## Problem to solve
Only the lines from the top of the data through the line containing "tetragonal AgMg₂AlTe₄ (I4̄2m), under" should be duplicated, exactly as they appear.

[Collected data entries]
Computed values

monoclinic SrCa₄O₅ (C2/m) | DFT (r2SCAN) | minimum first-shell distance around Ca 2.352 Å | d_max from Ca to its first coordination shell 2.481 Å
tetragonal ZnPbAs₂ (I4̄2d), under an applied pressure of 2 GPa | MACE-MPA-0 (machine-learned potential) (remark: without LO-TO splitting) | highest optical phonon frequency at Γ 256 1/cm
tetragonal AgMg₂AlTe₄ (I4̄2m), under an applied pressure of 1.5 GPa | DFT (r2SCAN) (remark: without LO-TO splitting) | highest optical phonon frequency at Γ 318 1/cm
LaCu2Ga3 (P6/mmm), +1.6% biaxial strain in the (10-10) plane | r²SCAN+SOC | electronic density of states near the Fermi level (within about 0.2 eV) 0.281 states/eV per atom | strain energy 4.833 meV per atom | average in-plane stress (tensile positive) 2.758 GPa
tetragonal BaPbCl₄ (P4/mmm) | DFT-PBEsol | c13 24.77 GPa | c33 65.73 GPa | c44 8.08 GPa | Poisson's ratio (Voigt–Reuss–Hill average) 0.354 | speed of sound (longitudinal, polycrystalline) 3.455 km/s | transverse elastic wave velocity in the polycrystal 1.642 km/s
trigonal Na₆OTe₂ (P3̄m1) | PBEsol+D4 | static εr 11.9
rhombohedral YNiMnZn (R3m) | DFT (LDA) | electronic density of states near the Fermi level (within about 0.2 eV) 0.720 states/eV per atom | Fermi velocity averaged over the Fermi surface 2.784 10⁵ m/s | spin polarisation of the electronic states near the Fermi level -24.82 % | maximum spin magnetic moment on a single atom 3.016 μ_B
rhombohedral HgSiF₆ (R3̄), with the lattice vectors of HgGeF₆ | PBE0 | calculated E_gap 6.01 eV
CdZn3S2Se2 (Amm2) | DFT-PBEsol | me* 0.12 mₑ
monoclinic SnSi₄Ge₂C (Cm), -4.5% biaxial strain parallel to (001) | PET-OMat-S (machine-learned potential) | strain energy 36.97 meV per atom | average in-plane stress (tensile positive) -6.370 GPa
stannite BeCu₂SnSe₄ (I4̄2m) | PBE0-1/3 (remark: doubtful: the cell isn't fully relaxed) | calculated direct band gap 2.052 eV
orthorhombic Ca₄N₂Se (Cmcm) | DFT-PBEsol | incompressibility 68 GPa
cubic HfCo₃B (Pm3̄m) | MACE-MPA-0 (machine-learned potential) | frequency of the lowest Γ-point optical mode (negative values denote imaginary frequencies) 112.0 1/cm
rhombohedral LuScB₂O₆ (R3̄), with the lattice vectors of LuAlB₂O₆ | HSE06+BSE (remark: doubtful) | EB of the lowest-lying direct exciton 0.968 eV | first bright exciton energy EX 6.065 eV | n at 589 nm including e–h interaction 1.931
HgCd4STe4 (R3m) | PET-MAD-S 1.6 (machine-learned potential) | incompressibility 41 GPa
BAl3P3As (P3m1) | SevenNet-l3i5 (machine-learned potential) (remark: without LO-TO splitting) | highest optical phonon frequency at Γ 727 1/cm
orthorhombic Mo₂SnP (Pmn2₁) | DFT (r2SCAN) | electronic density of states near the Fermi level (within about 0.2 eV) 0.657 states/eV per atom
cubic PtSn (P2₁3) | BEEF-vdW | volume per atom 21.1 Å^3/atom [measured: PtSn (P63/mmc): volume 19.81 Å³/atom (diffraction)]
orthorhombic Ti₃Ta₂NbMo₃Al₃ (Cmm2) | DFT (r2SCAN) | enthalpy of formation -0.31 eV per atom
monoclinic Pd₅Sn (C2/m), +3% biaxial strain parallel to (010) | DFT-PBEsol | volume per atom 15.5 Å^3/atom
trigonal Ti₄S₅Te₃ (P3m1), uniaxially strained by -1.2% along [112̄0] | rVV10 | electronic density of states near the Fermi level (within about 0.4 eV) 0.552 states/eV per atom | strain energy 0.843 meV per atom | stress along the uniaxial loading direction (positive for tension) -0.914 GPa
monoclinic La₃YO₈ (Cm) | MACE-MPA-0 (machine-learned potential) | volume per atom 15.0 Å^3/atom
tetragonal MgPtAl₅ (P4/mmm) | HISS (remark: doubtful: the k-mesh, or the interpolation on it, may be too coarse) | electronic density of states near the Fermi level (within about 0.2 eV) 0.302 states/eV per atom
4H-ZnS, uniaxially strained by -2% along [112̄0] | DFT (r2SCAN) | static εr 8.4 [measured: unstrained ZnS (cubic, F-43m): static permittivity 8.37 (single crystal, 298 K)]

## Task answer
Computed values

monoclinic SrCa₄O₅ (C2/m) | DFT (r2SCAN) | minimum first-shell distance around Ca 2.352 Å | d_max from Ca to its first coordination shell 2.481 Å
tetragonal ZnPbAs₂ (I4̄2d), under an applied pressure of 2 GPa | MACE-MPA-0 (machine-learned potential) (remark: without LO-TO splitting) | highest optical phonon frequency at Γ 256 1/cm
tetragonal AgMg₂AlTe₄ (I4̄2m), under an applied pressure of 1.5 GPa | DFT (r2SCAN) (remark: without LO-TO splitting) | highest optical phonon frequency at Γ 318 1/cm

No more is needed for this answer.